Abstract

If a stone cannot be read, in the conventional sense, what do we see on, or in, or through stones? And what can we do with them? This essay begins in media res, with reading, writing, and things -- specifically stones – and considers them as sites for a new ecology of criticism. It wonders about stones, especially the ones we fancy extravagantly, and proposes these lapidary mirrors as places to reconsider the relationship between word, image, and looking – as provocations, that is, to a new style of reading. To begin, the use of beguiling rocks as objects of consumption, poetic inspiration, and artistic manipulation by Chinese artists and literati is considered through the lens of Roger Caillois’s writings about mimicry, particularly as applied to a Lacanian vision of human subjectivity as the play of picture and screen.
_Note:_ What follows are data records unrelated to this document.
{"compound": "GaSr2SbAs", "space_group": "P21/m", "method": "r2SCAN+rVV10", "band centre from the Fermi level (filled shells, Sb 5p) [eV]": -2.71, "electrons per atom (filled shells, As 4s)": 1.7, "band centre from the Fermi level (filled shells, As 4s) [eV]": -10.65, "electrons per atom (filled shells, As 4p)": 4.5, "band centre from the Fermi level (filled shells, As 4p) [eV]": -2.34}
{"compound": "La3Ba2Se6", "space_group": "C2/m", "method": "r2SCAN+rVV10", "band centre from the Fermi level (filled shells, Se 4p) [eV]": -3.73}
{"compound": "La4SnCBi", "space_group": "Cmcm", "method": "DFT-r2SCAN", "band centre from the Fermi level (filled shells, Sn 5p) [eV]": -1.61, "electrons per atom (filled shells, C 2p)": 3.0, "band centre from the Fermi level (filled shells, C 2p) [eV]": -2.07, "electrons per atom (filled shells, Bi 6s)": 1.6, "band centre from the Fermi level (filled shells, Bi 6s) [eV]": -10.98, "electrons per atom (filled shells, Bi 6p)": 3.8}
{"compound": "Zr4C3As", "space_group": "P63/mmc", "method": "DFT-r2SCAN", "band centre from the Fermi level (filled shells, As 4p) [eV]": -3.08}
{"compound": "IrAc2Te", "space_group": "R-3m", "method": "r2SCAN+rVV10", "band centre from the Fermi level (filled shells, Te 5s) [eV]": -11.24, "electrons per atom (filled shells, Te 5p)": 4.4, "band centre from the Fermi level (filled shells, Te 5p) [eV]": -2.96}
{"compound": "Th4SiPTe2", "space_group": "P2/m", "method": "r2SCAN+rVV10", "band centre from the Fermi level (filled shells, P 3p) [eV]": -3.54, "electrons per atom (filled shells, Te 5s)": 1.6, "band centre from the Fermi level (filled shells, Te 5s) [eV]": -12.36, "electrons per atom (filled shells, Te 5p)": 4.3, "band centre from the Fermi level (filled shells, Te 5p) [eV]": -4.10}
{"compound": "AuLa8As3Te4", "space_group": "R-3m", "method": "r2SCAN+rVV10", "band centre from the Fermi level (filled shells, As 4s) [eV]": -10.50, "electrons per atom (filled shells, As 4p)": 3.8, "band centre from the Fermi level (filled shells, As 4p) [eV]": -2.51, "electrons per atom (filled shells, Te 5s)": 1.6, "band centre from the Fermi level (filled shells, Te 5s) [eV]": -11.88, "electrons per atom (filled shells, Te 5p)": 4.4}
{"compound": "NpPtRbS3", "space_group": "Cmcm", "method": "r2SCAN+rVV10", "band centre from the Fermi level (filled shells, Np 5f) [eV]": -0.88, "electrons per atom (filled shells, S 3p)": 4.5, "band centre from the Fermi level (filled shells, S 3p) [eV]": -3.23}
{"compound": "Ga2Mg5As6", "space_group": "Pbam", "method": "DFT-r2SCAN", "band centre from the Fermi level (filled shells, As 4p) [eV]": -3.20}
{"compound": "Np2KS4", "space_group": "P2/m", "method": "r2SCAN+rVV10", "band centre from the Fermi level (filled shells, S 3p) [eV]": -3.10}
{"compound": "Ag4GeSb3Te8", "space_group": "R-3m", "method": "r2SCAN+rVV10", "band centre from the Fermi level (filled shells, Sb 5s) [eV]": -9.16, "electrons per atom (filled shells, Sb 5p)": 2.8, "electrons per atom (filled shells, Te 5s)": 1.9, "band centre from the Fermi level (filled shells, Te 5s) [eV]": -11.47, "electrons per atom (filled shells, Te 5p)": 4.4, "band centre from the Fermi level (filled shells, Te 5p) [eV]": -3.07}
{"compound": "Sn3SeS2", "space_group": "Immm", "method": "r2SCAN+rVV10", "band centre from the Fermi level (filled shells, S 3p) [eV]": -3.96}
Simulation summary

[HISS] substitutional C on the Si site with added H near the SiO2/Si(001) interface, d_int = 3.8 Å (in Si, from interface #1) (remark: one site in one model; not checked against measurements): passivation reaction energy (negative if exothermic) exchanging atoms with H2 molecules (Fermi level at mid-gap of Si) = 0.24 eV
[HISS] Al_Ga-H complex near the a-SiO2/a-InGaZnO4 interface, 0.3 Å deep in a-InGaZnO4, measured from interface 1 (remark: one site in one model; not checked against measurements): passivation reaction energy (negative if exothermic) exchanging atoms with H2 molecules (Fermi level at mid-gap of amorphous InGaZnO4) = -2.26 eV
[r2SCAN meta-GGA] Al_In-H complex near the a-Al2O3/a-In3GaZn2O8 interface, 0.1 Å deep in a-Al2O3, measured from interface 1 (remark: one site in one model; includes a wider rearrangement of the stack; not checked against measurements): passivation reaction energy (negative if exothermic) exchanging atoms with H2 molecules (Fermi level at mid-gap of amorphous In3GaZn2O8) = -1.78 eV
[HSE06 hybrid DFT] V_O with added H near the a-HfO2/a-InGaZn4O7 interface, 1.8 Å deep in a-InGaZn4O7, measured from interface 1 (remark: one site in one model; a lower structure may be missing; the passivant doesn't stay bonded at the defect; not checked against measurements): passivation reaction energy (negative if exothermic) exchanging atoms with H2 molecules (Fermi level at mid-gap of amorphous InGaZn4O7) = -1.68 eV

Simulation summary

PET-OMat-S (machine-learned potential) predicts that neutral Re_Mo (site 1 of 2) in WMo2ReS8 (No. 25) (relative to the pure elements, supercell of 24 atoms) (remark: doubtful: it includes the strain energy of another functional's geometry) has a formation energy E_f of 1.9 eV.
DFT-PBEsol predicts that neutral V_Te in ordered CdSe0.5Te0.5 (No. 115) (biaxially strained by +2% in the (001) plane, supercell of 32 atoms, pure-element chemical potentials) has a formation energy E_f of 2.5 eV.
MACE-MPA-0 (machine-learned potential) predicts that a neutral O interstitial in ZrO2 (P42/nmc) (48-atom cell, O-rich) has a formation energy E_f of 0.8 eV.
PET-OMat-S (machine-learned potential) predicts that neutral Ge_Si (site 5 of 8) in GeSi8C3 (No. 156) (relative to the pure elements, supercell of 36 atoms) has a formation energy E_f of 0.4 eV.
DFT (LDA) gives neutral Se_Mo (next to 3 S and 3 Se) in ordered MoS1.5Se0.5 (No. 156) (relative to the pure elements, supercell of 24 atoms) (remark: doubtful: it includes the strain energy of another functional's geometry) a formation energy E_f of 5.8 eV.
DFT-PBE predicts that neutral Zr_Fe in ZrNbFe4 (No. 216) (relative to the pure elements, supercell of 24 atoms) has a formation energy E_f of 1.4 eV.
SevenNet-0 (machine-learned potential) predicts that neutral V_Nb (site 2 of 2) in Nb2WMoS8 (No. 25) (relative to the pure elements, supercell of 24 atoms) (remark: doubtful: it includes the strain energy of another functional's geometry) has a formation energy E_f of 4.6 eV.
DFT-PBEsol gives neutral Al_i in MgAl2S2Se2 (No. 109) (relative to the pure elements, supercell of 28 atoms) (remark: doubtful) a formation energy E_f of 2.6 eV.
MACE-MPA-0 (machine-learned potential) predicts that neutral V_Co in inverse Heusler Mn2CoSi (relative to the pure elements, supercell of 32 atoms) has a formation energy E_f of 1.4 eV.
DFT-PBE gives neutral Si_Sn (next to 1 Si and 3 Sn) in ordered Sn0.375Si0.625 (No. 1) (Si-rich limit, 32-atom supercell) (remark: doubtful: it includes the strain energy of another functional's geometry) a formation energy E_f of -0.1 eV.
DFT-r2SCAN gives a neutral Y vacancy in YB4 (P4/mbm) (40-atom cell, Y-rich) a formation energy E_f of 4.7 eV.
revTPSS gives neutral V_W in WMoCSi (No. 156) (relative to the pure elements, supercell of 36 atoms) (remark: doubtful: it includes the strain energy of another functional's geometry) a formation energy E_f of 3.5 eV.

Considered along with its etymological cousins “stun” and “stain” in the penumbra of Lacan’s reflections, this analysis proposes fetishized stones as a literalization of the screen’s petrifying function, the behind of the looking glass which renders everything in sight an impossible imago, a storied surface, a reified other. Where such speculation reveals stone as a grave site for critically sore eyes, this essay turns to the very different possibilities of stone-human interaction traced in the touching and disarming poetics of Ouyang Xiu’s “The Stone of Ling Stream.” In this case a stone morphs from object of desire into tactile companion as its human subject reshapes his connoisseur’s drive to know and own into a haptic meditation beside the stone. The essay argues that with this gesture Ouyang Xiu not only embraces a Chinese Buddhist aesthetic and spiritual tradition --contemplation of the void or lack -- but also gropes toward a fruitful ethics of “stone blindness” as a mode of understanding. By surrendering a visual drive that extends its instrumental aggression to every animal, plant and stone in sight, the poet writes himself out of the surveillance of the world-as-text. Instead, assuming a posture of quiet attention and openness, he re-approaches being obliquely and gently from another direction. In so doing he practices an art and poetics of “being with” that not only feels for the ends of critical vision, but also invites us to drop our gazes and egos alike to listen to Heidegger’s “call of the world.”